Obama’s “hope and change” results.
Unemployment Rate: This administration does not count the unemployed who are no longer looking for a job. So, without counting them, the unemployment rate is currently identical to February 2009 at 8.3%, after being well above that level for 36 months. The month before signing the Stimulus Obama promised it would never go above 8%. The CBO predicts unemployment to remain closer to 9% through 2012. Who knows what it would be if we actually counted everyone that is unemployed.
Long-term Unemployment: The number of workers who have been unable to find a job in 27 months or more is up 83% - now totaling 5.5 million people.
Civilian Labor Force: It has shrunk 126,000. According to IBD, in past recoveries the labor force has expanded by more than 3 million people over comparable time periods.
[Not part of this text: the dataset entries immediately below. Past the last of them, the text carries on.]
Calculated properties

LaZnPS(11-20) [R-3m, rhombohedral] (10.8-Å-thick slab) was studied in r2SCAN, where its VBM depth below vacuum equals 4.3 eV.
A 2D sheet of titanium tin platinum selenide (TiSnPtSe6) [P312, trigonal] (number of layers: 4) was studied in r²SCAN+rVV10, where its VBM depth below vacuum equals 6.0 eV.
A 2D sheet of hafnium titanium tin sulfide (Hf2TiSnS8) [C2/m, monoclinic] (1 monolayer) was studied in rVV10, where its VBM depth below vacuum equals 6.5 eV.
Within MS2, the (11-20) surface of potassium barium antimonide (KBaSb) [P6_3/mmc, hexagonal] (8.9-Å-thick slab) is found to have a VBM depth below vacuum of 2.8 eV.
The (100) surface of magnesium sesquicarbide (Mg2C3) [C2/m, monoclinic] (9.3-Å-thick slab) was studied in HSE06, where its VBM depth below vacuum equals 4.5 eV.
The (100) surface of Na2TlPS4 [I-42m] (10.6 Å film) was studied in LDA, where its VBM depth below vacuum equals 5.5 eV.
A 2D sheet of strontium thallium oxide (SrTl2O2) [R-3m, rhombohedral] (1 monolayer) was studied in HISS, where its VBM depth below vacuum equals 5.9 eV.
Within HSE06, the (11-20) surface of sodium beryllium phosphide (NaBeP) [P-6m2, hexagonal] (14.6-Å-thick slab) is found to have a VBM depth below vacuum of 4.3 eV.
Within vdW-DF-cx, Ba2AgSbO6(100) [I4/m, tetragonal] (5.6-Å-thick slab) is found to have a VBM depth below vacuum of 5.1 eV.
Pb4SnSSe4(100) [I4/m, tetragonal] (14.3-Å-thick slab) was studied in N12-SX, where its VBM depth below vacuum equals 4.4 eV.
Sr2Cu2ZnO2S2(100) [I4/mmm, tetragonal] (6.0-Å-thick slab) was studied in HSE06, where its VBM depth below vacuum equals 4.5 eV.
Within HSE06, a 2D sheet of GeBiSbTe4 [Pm, monoclinic] (1 monolayer) (remark: doubtful) is found to have a VBM depth below vacuum of 5.5 eV.
Within PBEsol, the (11-20) surface of RbRuF6 [R-3m] (3.9 Å film) is found to have a VBM depth below vacuum of 7.5 eV.
The (010) surface of strontium silver bismuth selenide (SrAgBiSe3) [P2_1/m, monoclinic] (4.2-Å-thick slab) was studied in rev-vdW-DF2, where its VBM depth below vacuum equals 5.3 eV.
A (001) slab of RhAsTe (ca. 12 Å thick, outermost arsenic exchanged for bismuth) was studied in r2SCAN, where its VBM depth below vacuum equals 4.6 eV.
Within PBEsol, the (100) surface of bismuth oxyselenide (Bi2O2Se) [C2/c, monoclinic] (12.4-Å-thick slab) is found to have a VBM depth below vacuum of 4.4 eV. When Bi2O2Se (I4/mmm) is measured, the ionisation energy is 5.1 eV (n-type, valence band level).
Within SCAN+rVV10, CdHg4Se4Te(100) [I-4m2, tetragonal] (8.8-Å-thick slab) is found to have a VBM depth below vacuum of 5.3 eV.
Within LDA, the (11-20) surface of mercury lead oxide (HgPbO3) [R-3, rhombohedral] (11.6-Å-thick slab) is found to have a VBM depth below vacuum of 6.8 eV.
The (010) surface of MgZn3SSe3 [Cm] (10.0 Å film) was studied in HSE06, where its VBM depth below vacuum equals 6.6 eV.
CsIF(101) [I4/mmm, tetragonal] (8.5-Å-thick slab) was studied in optB86b-vdW, where its VBM depth below vacuum equals 4.5 eV.
Within LDA, a sheet of Bi5SbSe3Te6 [Cm] (2 layers) (remark: doubtful) is found to have a VBM depth below vacuum of 5.3 eV.
Within PBEsol, a (10-10) slab of rubidium sodium rhodium bromide (Rb2NaRhBr6) (roughly 13 angstroms thick, using the ordered phase's crystallographic axes, outermost rubidium atoms replaced by thallium) is found to have a VBM depth below vacuum of 5.8 eV.
Within r²SCAN+SOC, SiGe(100) [Pmma, orthorhombic] (H-terminated 7.8 Å slab) is found to have a VBM depth below vacuum of 4.7 eV.
Within HSE06, a 2D sheet of sodium tin bromide (NaSnBr3) [Cmc2_1, orthorhombic] (1 monolayer) is found to have a VBM depth below vacuum of 6.8 eV.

DFT results

[r2SCAN0] CsRb2Au3SbAs (Cm) (remark: doubtful: it includes the strain energy of another functional's geometry): mixing energy relative to CsRb2Au3Sb2 and CsRb2Au3As2 in the R-3m structure = 1.029 meV atom⁻¹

DFT results

Q: What does HSE06@PBE give for the (11-20) GaAl2PAs2 surface in P3m1 (slab thickness = 5.9 Å)?
A: The theoretical band gap is 1.0 eV.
| crystal | symmetry | case | method | result |
|---|---|---|---|---|
| tetragonal Y₂NiAuC | P4/mmm, #123 | on the lattice of Y2NiCuC | r2SCAN | density of states within about 0.2 eV of the Fermi energy 0.591 states/eV per atom; maximum atom-resolved spin moment 0.000 Bohr magnetons; free-carrier plasma energy averaged over all directions 4.697 eV; ħω_p,ab 4.075 eV; c-axis Drude plasma frequency 5.743 eV; orientationally averaged ρλ figure of merit 11.59 10⁻¹⁶ Ω m² |
| tetragonal ordered Rb₀.₅Na₀.₅Br | P4/nmm, #129 | - | PBEsol | direction-averaged hole mass mh (harmonic mean) 1.197 m_e; maximum zone-centre vibrational frequency of the computational cell 205.8 1/cm |
| 3R-WS₂ | R3m, #160 | +1.2% shear strain between [11-20] and [1-100] | r2SCAN+D3(BJ) | strain energy 0.800 meV per atom; shearing stress 1.188 GPa |
| tetragonal NaPdPS₄ | I4/mcm, #140 | - | r2SCAN+D3(BJ)-ATM | enthalpy of formation -0.73 eV/atom |
| orthorhombic Sc₂SSe₂ | Immm, #71 | - | TASK | direction-averaged hole mass mh (harmonic mean) 0.373 m_e |
| tetragonal ordered AuBr₀.₅I₀.₅ | P4̄2₁m, #113 | - | r2SCAN+D3(BJ) | lowest optical phonon frequency at Γ (imaginary shown as negative) 19.53 1/cm |
| Ti3Mo3IrAl | R3 | - | PBEsol | compression modulus 209 GPa |
| monoclinic Cd₄Hg₂Se₂TeS₃ | C2, #5 | at 4 GPa | PBEsol | volume per atom 25.8 Å^3/atom |
| tetragonal BeCu₂Cl₄ | I4̄2m, #121 | - | PET-OMat-S+D3(BJ) (machine-learned potential) | volume per atom 19.4 Å^3/atom |
| tetragonal Hf₅Pt₃ | P4̄m2, #115 | - | r2SCAN | volume per atom 18.6 Å^3/atom |
| cubic TiV₄W | F4̄3m, #216 | - | PBEsol | Hill-averaged Poisson ratio 0.400; polycrystalline P-wave velocity 5.550 km/s; transverse wave speed cT in a polycrystalline solid 2.262 km/s; θD from the mean sound velocity 316.4 K |
| monoclinic FrBrCl | C2/m, #12 | at 4 GPa | r2SCAN | static εr 8.1 |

Labor Force Participation Rate: A measure of the number of age eligible Americans working or looking for a job – the LPR is down 3% to 63.7% - also highly unusual this far into a recovery, and a rate not seen since the early 1980s when fewer women were in the workforce. About four million people have given up on finding a job. A low LPR artificially makes the unemployment rate look better that it really is.
Household Income: Median annual household income is about 7% lower than in February 2009 according to the Sentier Research Household Income Index.
National Debt: Up $4.5 trillion – a staggering 41% - to $15.4 trillion.
Deficits: FY 2009’s deficit was $1.4 trillion. Obama’s new budget projects FY 2012 will be $1.33 trillion. FY 2010 added $1.293 trillion; FY 2011 another $1.299 trillion. He had promised to cut “the deficit he inherited” for 2009 in half by the end of his first term.
Gross Domestic Product: Real GDP has climbed just 6% between Q1 2009 (the bottom of the recession) and Q4 2011 making this the slowest recovery since the Great Depression.
My conclusion on "hope and change"; our only hope is for a change in NOVEMBER.